Curated by Lauren Fournier
Wednesday, May 9, 2018, 7:00 – 9:00 pm
Doors at 6:30pm, Screening starts at 7pm
IN THE BACHIR/YEREX PRESENTATION SPACE
@401 Richmond St. W., 4th floor
Autotheory bridges my immersion in Vtape’s video art holdings with my doctoral dissertation research on “autotheory” as a post-1960s feminist practice across media. “Autotheory” is a term that has emerged to describe contemporary works of literature, art, and art writing that integrate autobiography and other explicitly subjective and embodied modes with discourses of philosophy and theory in ways that transgress genre conventions and disciplinary boundaries. Auto-theory is an emergent term, one which began to trend after the publication of Maggie Nelson’s 2015 book The Argonauts, where Nelson, riffing on Paul B. Preciado’s use of the term “auto-theory” in Testo Junkie, inscribed a particularly performative mode of citation alongside a kind of post-memoir, queer feminist life writing text. And yet, auto-theory as an impulse can also be traced through earlier feminist performance art, body art, and conceptual art practices, as well as intersectional feminist writings by women of colour like Gloria E. Anzaldúa, Cherríe Moraga, and Audre Lorde. One could argue that the entire history of feminist theory and practice is one of auto-theory, though the resonances of “auto-theory” as a twenty-first century term bears consideration, particularly when it comes to the twenty-first century context of neoliberalism, late capitalism, and the post-confessional technologies of social media. I approach auto-theory as a practice of performing, embodying, enacting, processing, metabolizing, and reiterating philosophy, theory, and art criticism. With this screening, Autotheory takes performance for video as a ripe space to reflect on the aesthetics, politics, and ethics of “auto-theory” as an often self-reflexive and performative practice in the post-medial present.

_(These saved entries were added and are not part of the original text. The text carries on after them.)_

DFT-LDA predicts that Cr2FeO8Sr in P-3m1 (uniaxial strain ∥ [11-20]: +2%, transverse dimensions constant) has a net moment of 0.33 μB/atom.

PET-MAD-S 1.6 (machine-learned potential) predicts that Ca3Bi3As2PS3 in Cm (remark: without LO-TO splitting) has a top optical phonon of 253 cm-1.

r2SCAN meta-GGA gives As2In5N3 in R3m a volume of 20.1 Å³/atom.

PET-OMat-S+D3(BJ) (machine-learned potential) gives Hg7S2Se2Te3 in R3m a lowest optical phonon at the zone centre (negative if imaginary) of 11.49 cm⁻¹.

DFT (PBEsol) predicts that AsBaO6Sb in P312 has a volume of 14.7 Å³/atom.

PET-MAD-S 1.6 (machine-learned potential) gives Be4HgSSe4 in R3m an elastic constant C44 of 39.43 GPa, a Poisson's ratio (Hill average) of 0.247, a longitudinal speed of sound in a polycrystal of 4.907 km/s, a transverse speed of sound in a polycrystal of 2.843 km/s and an elastic Debye temperature of 354.1 K.

r2SCAN+rVV10 gives Ag8In5Ni in Amm2 (remark: doubtful: it includes the strain energy of another functional's geometry) an energy of formation of -0.01 eV/atom.

PBEsol+DMFT gives A15 Mo3Pt in Pm-3n a largest lasting moment of a d shell in the paramagnet of 0.122 μB, a largest instantaneous moment of a d shell of 1.778 μB and a mass enhancement of the quasiparticles of 1.121.

r2SCAN meta-GGA predicts that BiS5SbSn2 in Cmc21 (remark: doubtful: the gap is so narrow that the bands may be inverted) has a mean electron mass of 0.69 m_e.

HISS predicts that Ag2CdSSnTe3 in Cc has a calculated band gap of 1.00 eV.

r2SCAN-L gives TiMoNi2Al4 in Pmm2 a density of states within about 0.2 eV of the Fermi level of 0.639 states/eV per atom.

HSE06 hybrid DFT gives AgYS2 in R3m a calculated band gap of 2.72 eV.

PET-MAD-S 1.6 (machine-learned potential) predicts that Pd2Sn2Y in I4/mmm has a shear modulus (Hill average) of 15.78 GPa, a Young's modulus (Hill average) of 44.85 GPa, an elastic constant C11 of 104.6 GPa, an elastic constant C12 of 80.95 GPa, an elastic constant C13 of 91.38 GPa and an elastic constant C33 of 142.0 GPa.

PET-OMAD-S (machine-learned potential) gives Al5As3PSb in Imm2 an energy of formation of -0.37 eV/atom.

DFT (PBEsol) predicts that C3CrNbTi2 in Cm (using the Ti2TaNbC3 cell parameters) has a density of states within about 0.2 eV of the Fermi level of 0.478 states/eV per atom, a spin polarisation near the Fermi level of 5.31 % and a largest spin moment on one atom of 0.993 μB.

SCAN+rVV10 predicts that YNaGe2S4 in P2/m (remark: doubtful) has a mean electron mass of 0.60 m_e.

Simulation summary

With DFT-HSE06, we obtain for AlB3N4 (11-20) (space group R3m, rhombohedral) (5.4 Å thick) an ionization energy of 6.3 eV.
With DFT-PBEsol, we obtain for rutile tin dioxide (101) (space group P42/mnm, tetragonal) (10.7 Å thick) an ionization energy of 7.3 eV. Experimentally, SnO2 (P42/mnm) has an ionisation energy of 7.9 eV (valence band maximum relative to vacuum).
DFT results

We ran DFT (LDA) on rutile germanium(IV) oxide (initial symmetry Pnnm) and found that its energy relative to the rutile structure is 0.000 meV/atom.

Simulation summary

ordered In0.75Ga0.25Se in P3m1; PBE+D3(BJ); atomic volume: 28.2 A^3/atom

DFT results

We ran HSE06 on monoclinic RbKH4N2 (Pm, No. 6) (-0.75% uniaxial strain along [100]) and found that its calculated band-gap energy is 3.67 eV.

When hexagonal LaCuSn intermetallic (P63/mmc, No. 194) is calculated with rSCAN, the calculated band-gap energy is 0.00 eV.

Computed values

N impurity at the bcc-Mo Σ19(116)[11̄0] STGB, most favorable segregation site, 1 solute per 0.61 nm²
functional: r2SCAN
minimum N-Mo distance from the solute: 2.08 Å
net Bader charge of the N solute: -1.50 e
N solute Voronoi volume: 10.2 Å^3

Calculated properties

| crystal | case | functional | remark | EB(Al 2p3/2) (adsorbate-free surface E_vac = 0, calibrated to one experimental line) [eV] |
|---|---|---|---|---|
| amorphous Al2O3 with 7.2 F atoms/nm² | surface Al atom (bonded to F and 3 O; 1.6 Å below the adsorbate-free surface's top heavy atom) beside intact adsorbed AlMe2Cl, adsorbed at a surface density of 0.90 × 10¹⁴ per cm² | r2SCAN ΔSCF on r2SCAN+rVV10 geometries | its lab check passed, but had no case like this; one small patch, and a learned potential made the glass; the surface is metastable, as it has a lower form; its calibration, in a metal, may not carry over; a bond of the surface opens | 81.05 |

First-principles data

Mn2PdSSe2 (space group P3m1) was studied in DFT (LDA) (remark: doubtful: it includes the strain energy of another functional's geometry), where its formation energy equals -0.17 eV atom⁻¹.
In3GaAl2N6 (space group P3m1, #156) was studied in PET-OMat-S (machine-learned potential), where its formation energy equals -0.45 eV atom⁻¹.
Within DFT (PBE), Ni21B6Sb2 (space group Fm-3m, #225) is found to have a formation energy of -0.26 eV atom⁻¹.
Within DFT (LDA), Ni3Cu4 (space group I4/mmm, #139) (remark: doubtful: it includes the strain energy of another functional's geometry) is found to have a formation energy of 0.02 eV atom⁻¹.
Ag3CuCl2Br2 (space group R-3m, #166) was studied in PET-OMAD-S (machine-learned potential), where its formation energy equals -0.34 eV atom⁻¹.
Ge4S2SeTe (space group Pm, #6) was studied in optB86b-vdW, where its formation energy equals -0.28 eV atom⁻¹.
Within optB86b-vdW, TaNbAs2P2 (space group Cm, #8) (remark: doubtful: it includes the strain energy of another functional's geometry) is found to have a formation energy of -0.60 eV atom⁻¹.
Within DFT (PBE), ZnIn2SiO6 (space group R-3, #148) is found to have a formation energy of -1.75 eV atom⁻¹.
Within DFT (PBEsol), Tl4SnS4 (space group P-43m, #215) is found to have a formation energy of -0.29 eV atom⁻¹.
LaYLu2O6 (space group P4/mmm, #123) was studied in DFT (r2SCAN), where its formation energy equals -3.24 eV atom⁻¹.
Within DFT (LDA), InGaP2 (space group P-4m2, #115) is found to have a formation energy of -0.30 eV atom⁻¹.
Rb2LiBiCl6 (space group P4/mmm) was studied in DFT (LDA), where its formation energy equals -1.67 eV atom⁻¹.
Zr6FeTe2 (space group P-62m, #189) was studied in rSCAN (remark: doubtful: it includes the strain energy of another functional's geometry), where its formation energy equals -0.55 eV atom⁻¹.
Within PBE+rVV10L, delta′-Ti2N (space group I41/amd, #141) (remark: doubtful: it includes the strain energy of another functional's geometry) is found to have a formation energy of -1.36 eV atom⁻¹. Experiment gives Ti2N (P42/mnm) a formation enthalpy of -397.4 kJ/mol (handbook value quoted as experimental).
Within DFT (PBE), TbMnB4 (space group Pbam, #55) is found to have a formation energy of -0.64 eV atom⁻¹.
Within DFT (r2SCAN), Co3Cu (space group P-6m2, #187) (remark: doubtful: it includes the strain energy of another functional's geometry) is found to have a formation energy of 0.08 eV atom⁻¹.
Within PET-OMAD-S (machine-learned potential), TlAlPAs (space group P3m1, #156) is found to have a formation energy of -0.11 eV atom⁻¹.
Within DFT (r2SCAN), LaTiNO2 (space group Pmma, #51) is found to have a formation energy of -2.97 eV atom⁻¹.
PbSiCSn (space group P3m1, #156) was studied in PET-MAD-S 1.6 (machine-learned potential), where its formation energy equals 0.77 eV atom⁻¹.
zincblende CdS was studied in DFT (PBE), where its formation energy equals -0.66 eV atom⁻¹. Experimentally, it has a formation enthalpy of -148 kJ/mol (give or take 0.022, at 298 K, by oxide melt solution calorimetry).
Ge2Ga2Te5 (space group P-3m1) was studied in MACE-MPA-0 (machine-learned potential) (remark: doubtful: it includes the strain energy of another functional's geometry), where its formation energy equals -0.17 eV atom⁻¹.
Within vdW-DF-cx, MnFe2CoGe2 (space group P3m1, #156) (remark: doubtful: it includes the strain energy of another functional's geometry) is found to have a formation energy of -0.20 eV atom⁻¹.
Within DFT (PBEsol), Sc3InAl2N6 (space group P3m1, #156) is found to have a formation energy of -1.37 eV atom⁻¹.
ScIn2YN4 (space group P3m1) was studied in PET-MAD-S 1.6 (machine-learned potential), where its formation energy equals -0.98 eV atom⁻¹.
DFT results

optB88-vdW gives Ge2SSe (P21/m) an energy relative to the Pmn21 ordering of -1.548 meV atom⁻¹.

- amorphous InGaZnO4 of low density (5.53 g/cm³), O atom (bonded to 1 In, 1 Ga and 2 Zn; 3.59 Å from the defect) at an O vacancy holding one H (charge +1; as H on metal; the missing O was bonded to 2 In and 1 Ga; nearest metals In at 2.1 Å, In at 2.2 Å, Ga at 2.9 Å, Zn at 3.8 Å and Zn at 4.1 Å): r2SCAN (remark: such values missed their lab check; a learned potential made the glass) quadrupole coupling C_Q of ¹⁷O -2.94 MHz, field-gradient asymmetry η 0.78
- ruthenium (P6<sub>3</sub>/mmc), Cl bound to a monovacancy, vacancies in equilibrium, under 1 bar of Cl2, if no compound forms: r2SCAN (remark: not checked against measurements) log10 of the solubility in Cl atoms per host atom (100 °C) -53.6, log10 of the solubility in Cl atoms per host atom (400 °C) -31.5, log10 of the solubility in Cl atoms per host atom (800 °C) -21.2
- densified glassy SiO<sub>2</sub>, one H2O molecule, at one cell's lowest site, centred 2.65 Å from the nearest atom of the undisturbed glass, closest contact H to O 1.98 Å: r²SCAN+rVV10 (remark: not checked against measurements; the glass is a bond-switching model) solution energy (from the free gas, negative if bound) -0.41 eV, zero-point correction to the solution energy 0.11 eV
- freestanding (110)-oriented HfO<sub>2</sub> thin film 8 cation layers thick, cut from the ferroelectric orthorhombic Pca2_1 phase, polar axis c, 2×1 cell, bare: r²SCAN+rVV10 (remark: not checked against measurements) mean bond length of O bound to 2 cations (at the surface) 2.00 Å, mean Bader charge of O bound to 2 cations (at the surface) -1.26 e, mean bond length of O bound to 3 cations (at the surface) 2.10 Å, mean Bader charge of O bound to 3 cations (at the surface) -1.31 e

– Lauren Fournier, guest curator
Evan Tyler, fear, irony, and curating in the 90s, 2011, 04:35, colour and sound (English)
Andrew James Paterson, The Walking Philosopher, 2001, 03:30, b&w and sound (English)

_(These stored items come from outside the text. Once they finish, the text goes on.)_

First-principles data

compound; case; functional; remark; reaction threshold energy from thermochemistry at 0 K [eV]
gas-phase dissociative ionization e⁻ + MoCpH2 → MoCpH⁺ + H + 2 e⁻; -; r2SCAN-D4//ωB97X-D3(BJ); not checked against measurements; 9.08
the gas-phase dissociative electron attachment e⁻ + RhCl2(NH2) → RhCl(NH2)⁻ + Cl; -; PBE0-D3(BJ)//ωB97X-D3(BJ); "not checked against measurements; a ground state's spin is unsure"; 0.56
gas-phase dissociative ionization e⁻ + Hdmap → dmap⁺ (rearranged) + H + 2 e⁻; parent molecule: 1-dimethylamino-2-propanol, dmap: 1-dimethylamino-2-propoxyl radical; r2SCAN-D4//ωB97X-D3(BJ); -; 9.19
the gas-phase ion-pair formation e⁻ + Mg(NH2)(OiPr) → Mg(OiPr)⁺ (rearranged) + NH2⁻ + e⁻; -; CCSD(T)//ωB97X-D3(BJ); not checked against measurements; 9.97
gas-phase ion-pair formation e⁻ + BH2(SMe) → BH2⁺ + SMe⁻ + e⁻; -; ωB97M-V//ωB97X-D3(BJ); not checked against measurements; 11.17
gas-phase dissociative ionization e⁻ + Ge(OEt) → Ge⁺ + OEt + 2 e⁻; -; r2SCAN-D4//ωB97X-D3(BJ); "not checked against measurements; a structure keeps a stray imaginary mode"; 11.54
gas-phase ion-pair formation e⁻ + GaH2Me → GaHMe⁺ + H⁻ + e⁻; -; B2GP-PLYP-D3(BJ)//ωB97X-D3(BJ); not checked against measurements; 9.22
gas-phase dissociative ionization e⁻ + SiH3(CH2tBu) → SiH3 + CH2tBu⁺ (rearranged) + 2 e⁻; -; CCSD(T)//ωB97X-D3(BJ); not checked against measurements; 10.22
gas-phase dissociative electron attachment e⁻ + GaMe2(OCH2CF3) → GaMe2 + OCH2CF3⁻; -; r2SCAN-D4//ωB97X-D3(BJ); not checked against measurements; 1.74
the gas-phase dissociative ionization e⁻ + GeF3(NH2) → GeF2(NH2)⁺ + F + 2 e⁻; -; CCSD(T)//ωB97X-D3(BJ); not checked against measurements; 13.92
the gas-phase dissociative electron attachment e⁻ + MoCl5(NCO) → MoCl5 + NCO⁻; -; ωB97M-V//ωB97X-D3(BJ); "not checked against measurements; far from the other functionals"; -2.22
TaF4(NH3) + F⁻ channel of DEA to gaseous TaF5(NH3); -; r2SCAN-D4//ωB97X-D3(BJ); not checked against measurements; 3.14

Computed values

rock-salt TiC [Fm-3m], La substituting for Ti, 1 in 16; r2SCAN; density of states within about 0.4 eV of the Fermi level 0.179 states/eV per atom
B2Rh2Sr(010) [No. 70], thickness t = 9.3 Å; PBEsol+DMFT; largest lasting moment of a d shell in the paramagnet 0.035 μB; largest instantaneous moment of a d shell 1.207 μB; mass enhancement of the quasiparticles 1.035
Ag2Ba2Cu2S3Se [No. 8]; LDA; volume 21.0 Å³/atom
Br6K2Ru(110) [No. 12], thickness t = 11.7 Å; r2SCAN; electron affinity 5.61 eV
trititanium aluminide [No. 194], point defect Mo(Ti), 1-in-18 replacement; SevenNet-0 (machine-learned potential); substitution energy -0.26 eV
Ga3N6Sc2Y [No. 12], point defect V(N)^0 (site 1 of 2), 36 atoms per supercell, pure elements as reference; r2SCAN+D3(BJ); formation energy 3.88 eV
Fe25Ir2 [No. 139], intermediate pair; PBEsol (remark: doubtful: the cells may be in different spin or electronic states, so their differences needn't come from the stated change); interaction energy of the pair (negative for attraction) 0.029 eV
AgAu3Sn [No. 15], point defect V(Sn)^0, 30 atoms per supercell, pure elements as reference; SG4 (remark: doubtful: it includes the strain energy of another functional's geometry); formation energy 1.42 eV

Computed values

When LaLi3Al2 (P6/mmm) (+0.5% uniaxial strain along [11-20]) is calculated with r²SCAN, the atomic volume is 20.9 Å^3/atom. When orthorhombic Cs2MgCdAg2S4 (#21) is calculated with GGA-PBEsol, the atomic volume is 26.9 Å^3/atom. We ran r²SCAN+D3(BJ) on triclinic C10H12Sb2O4 (#2) and found that its atomic volume is 11.7 Å^3/atom. We ran r²SCAN on rhombohedral Ir4ZnGa3 (#166) and found that its atomic volume is 13.7 Å^3/atom. When cubic Nb6GaPt (#200) is calculated with SevenNet-0 (machine-learned potential), the atomic volume is 17.6 Å^3/atom. When Na2AlH5 (P4/mmm) is calculated with HSE, the atomic volume is 12.2 Å^3/atom. When tetragonal NpSbSe (#129) is calculated with PET-OMat-S (machine-learned potential), the atomic volume is 25.3 Å^3/atom. When Pd3Cu2In2 (R-3m) (+0.5% biaxial strain in the (0001) plane) is calculated with HSEsol, the atomic volume is 15.6 Å^3/atom. We ran r²SCAN on trigonal SrLaZn2Si2 (#164) (+2.25% biaxial strain in the (0001) plane) and found that its atomic volume is 23.9 Å^3/atom. As measured, C10H4Br2N4S4 (P21/c) has a volume of 15.41 Å³/atom (296 K, diffraction). When monoclinic C10H4Br2N4S4 (#14) is calculated with r²SCAN+D3(BJ), the atomic volume is 14.8 Å^3/atom. We ran SOGGA on rhombohedral Al2PAs (#166) and found that its atomic volume is 22.2 Å^3/atom. When tetragonal MnAu2 (#139) is calculated with MS-B86bl, the atomic volume is 16.4 Å^3/atom.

Simulation summary

Formula & Symmetry & Case & Theory & Result & observed \\
\hline
SiGe3O8 & P2 & - & PBEsol & volume 8.8 Å³ per atom & - \\
Sr$_2$Pd$_3$ & Immm & - & PBEsol & density of states within about 0.2 eV of the Fermi level 0.363 states/eV per atom; shear modulus (Hill average) 27.18 GPa; Young's modulus (Hill average) 72.26 GPa; Drude plasma energy (mean over directions) 3.132 eV; resistivity times mean free path, ρλ (mean over directions) 26.93 10⁻¹⁶ Ω m²; Poisson's ratio (Hill average) 0.329 & - \\
CaAg3Ga2 & P6/mmm & - & PET-OMat-S (machine-learned potential) & lowest optical phonon at the zone centre (negative if imaginary) 46.27 cm⁻¹ & - \\
SeOF2 & P1 & at 3 GPa & r2SCAN+D3(BJ) & volume 14.0 Å³ per atom & SeOF2 (Pca21) at ambient pressure: volume = 16.44 Å³/atom (diffraction) \\
Ge$_2$Si & P3m1 & - & HSEsol & calculated band gap 1.01 eV & - \\
HgZn$_3$SeTe$_3$ & Amm2 & - & r2SCAN+D4 & volume 28.4 Å³ per atom & - \\
TiCo$_2$Al$_2$ & I4/mmm & under an applied pressure of 6 GPa & EAM (force field) & volume 13.8 Å³ per atom & - \\
HgCd$_3$SeTe$_3$ & P3m1 & - & PBEsol+D3 & volume 32.4 Å³ per atom & - \\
Simulation summary

Formula & Space group & Case & Theory & Result \\
\hline
La4Ag3Cu & P4/mmm & Cd substituting for Ag (8-fold site), 1 in 12 & DFT (r2SCAN) & lattice constant a 3.778 Å; c lattice constant 15.12 Å; mean dopant–neighbour distance over the 8 closest atoms 3.356 Å; atomic volume change ΔΩ/Ω0 0.522 % \\
Mg4Ag3 & R-3 & - & DFT (r2SCAN) & lattice constant a 12.44 Å; c lattice constant 5.793 Å \\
Experiment gives GeO2 (P42/mnm) a volume of 9.20 Å³/atom (diffraction). PET-OMat-S (machine-learned potential) predicts that argutite (GeO2) has an atomic volume of 9.8 Å³/atom.
PBE+D3(BJ) gives Mo1 Nb1 S6 W1 [#8] (+2% equibiaxial strain in (100)) an atomic volume of 17.9 Å³/atom.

Computed values

With HSE06, we obtain for HfZr2TiN4 (0 1 0) in C2/m, monoclinic (film 6.3 angstroms in thickness) a vacuum work function of 3.01 eV.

Hiba Ali, Postcolonial Language, 2016, 25:00, colour and sound (English)
Thirza Cuthand, Lessons In Baby Dyke Theory, 1995, 03:00, colour and sound (English)
Madelyne Beckles, Theory of the Young Girl, 2017, 04:21, colour and sound (English)

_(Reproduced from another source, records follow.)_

Computed values

Formula, Symmetry, Method, Relative change in optimized cell volume vs. vdW-DF2-B86R (rev-vdW-DF2) [%]
B2 ruthenium monoaluminide, -, r2SCAN+rVV10, -1.6
black elemental phosphorus, -, r2SCAN+rVV10, 2.3
B2 rhodium aluminide, -, RPBE, 3.1
face-centered cubic platinum, -, RPBE, 2.9
fcc aluminium, -, optB88-vdW, 1.0
D022 tantalum trialuminide, -, optB88-vdW, 0.6
B20 CoSi, P213, optB88-vdW, 1.4
D022 titanium trialuminide, -, optB88-vdW, 0.6
Mo, Im-3m, optB88-vdW, 1.2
PBEsol predicts that B2 AgCd has an average DOS within approximately ±0.4 eV of the Fermi level of 0.253 states/eV per atom.

HSE12s gives the Ag-Cu-In compound Ag$_{4}$CuIn (P3m1, no. 156) an average DOS within approximately ±0.4 eV of the Fermi level of 0.232 states/eV per atom.

MGGAC predicts that the point defect W$_{Sc}$ (12-fold site) in Sc-Pd-In compound Sc$_{4}$PdIn$_{3}$ (P4/mmm, no. 123) (dopant: W, 12.5%) has an average DOS within approximately ±0.4 eV of the Fermi level of 0.699 states/eV per atom.

rev-vdW-DF2 gives the Y-Pd-Cu-Ga compound Y$_{2}$Pd$_{4}$CuGa$_{3}$ (P-4m2, no. 115) an average DOS within approximately ±0.4 eV of the Fermi level of 0.542 states/eV per atom.

r2SCAN gives the neutral point defect V$_{S}$ in UPS (P4/nmm, no. 129) (24-atom supercell) an average DOS within approximately ±0.4 eV of the Fermi level of 0.881 states/eV per atom, a spin polarization near the Fermi level of 64.05 %, a net spin magnetisation per cell of 19.82 μB and a largest atomic spin magnetic moment of 2.384 μB.

AM05 gives Ni substituting for Rh in Rh2Pd (I4/mmm) (1 in 18) an average DOS within approximately ±0.4 eV of the Fermi level of 1.658 states/eV per atom, a spin polarization near the Fermi level of -0.15 %, a net spin magnetisation per cell of 3.47 μB and a largest atomic spin magnetic moment of 0.681 μB.

HSE06 predicts that the point defect Ni$_{Cu}$ in V-Cu-Al compound V$_{2}$CuAl (P4/mmm, no. 123) (sublattice concentration 1/8) has an average DOS within approximately ±0.4 eV of the Fermi level of 0.651 states/eV per atom.

PBEsol predicts that the point defect Lu$_{Yb}$ in C14 YbOs$_{2}$ (sublattice concentration 1/12) has an average DOS within approximately ±0.4 eV of the Fermi level of 2.780 states/eV per atom.

LAK predicts that Sr3MgO (Pm-3m) has an average DOS within approximately ±0.4 eV of the Fermi level of 0.643 states/eV per atom.

rVV10 predicts that the point defect As$_{S}$ (site 4 of 4) in tantalum tungsten molybdenum sulfide Ta$_{2}$WMoS$_{8}$ (Imm2, no. 44) (sublattice concentration 1/16) has an average DOS within approximately ±0.4 eV of the Fermi level of 0.527 states/eV per atom.

HSE06 gives the point defect Ta$_{Nb}$ in cubic BaNbO$_{3}$ (sublattice concentration 1/7) an average DOS within approximately ±0.4 eV of the Fermi level of 0.207 states/eV per atom.

r2SCAN gives the Ca-La-Zn-Ga compound Ca$_{2}$LaZn$_{2}$Ga$_{2}$ (R-3m, no. 166) an average DOS within approximately ±0.4 eV of the Fermi level of 0.493 states/eV per atom.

Deirdre Logue and Allyson Mitchell, Hers is Still a Dank Cave: Crawling Toward a Queer Horizon, 2016, 24:32 colour and sound (English)
Martha Wilson, Art Sucks, 1972, 01:25, b&w and sound (English)
Running time of the screening: 70 minutes
Most of the artists will be in attendance.
Lauren Fournier is a curator, writer, artist, and PhD candidate. Her research is focused on the histories and practices of “auto-theory,” contemporary feminist art and literature, and experimental approaches to narrative, theory, and art writing. Born and raised in Regina/Treaty 4 Territory, Saskatchewan, she is currently based in Toronto where she is completing her PhD in the Department of English at York University. She has published widely on contemporary art and literary practices, and her writing appears in Canadian Art, Magenta, Contemporary Women’s Writing, a/b: Journal of Autobiography Studies, Comparative Media Arts Journal, Imaginations: Journal of Cross-Cultural Image Studies, Canadian Journal of Woman Studies, and West Coast Line, and in the edited collection Desire Change: Contemporary Feminist Art in Canada. Recently she presented her research on auto-theory at the MLA (Modern Language Association) in New York City and the ACLA (American Comparative Literature Association) in Los Angeles. Lauren is the director of Fermenting Feminism (Berlin: Laboratory for Aesthetics and Ecology) and Self Care for Skeptics, and is the Associate Editor of Kapsula Magazine, an interactive platform for experimental, web-based approaches to art writing and criticism. She has served on the Board of Directors of Trinity Square Video and has worked at artist-run centres across Canada. Recent curatorial projects include You’re Hysterical (forthcoming 2019), The Sustenance Rite (Blackwood Gallery), Fermenting Feminism (Critical Distance, Front/Space, Büro BDP), and Out of Repetition, Difference (Zalucky Contemporary). She is the recipient of the 2018 Middlebrook Prize for Young Canadian Curators, and her exhibition epistemologies of the moon will open at the Art Gallery of Guelph in September 2018. A practicing artist herself, her video work is distributed through Vtape. www.laurenfournier.net
Cover image: still from Madelyne Beckles, Theory of the Young Girl, 2017.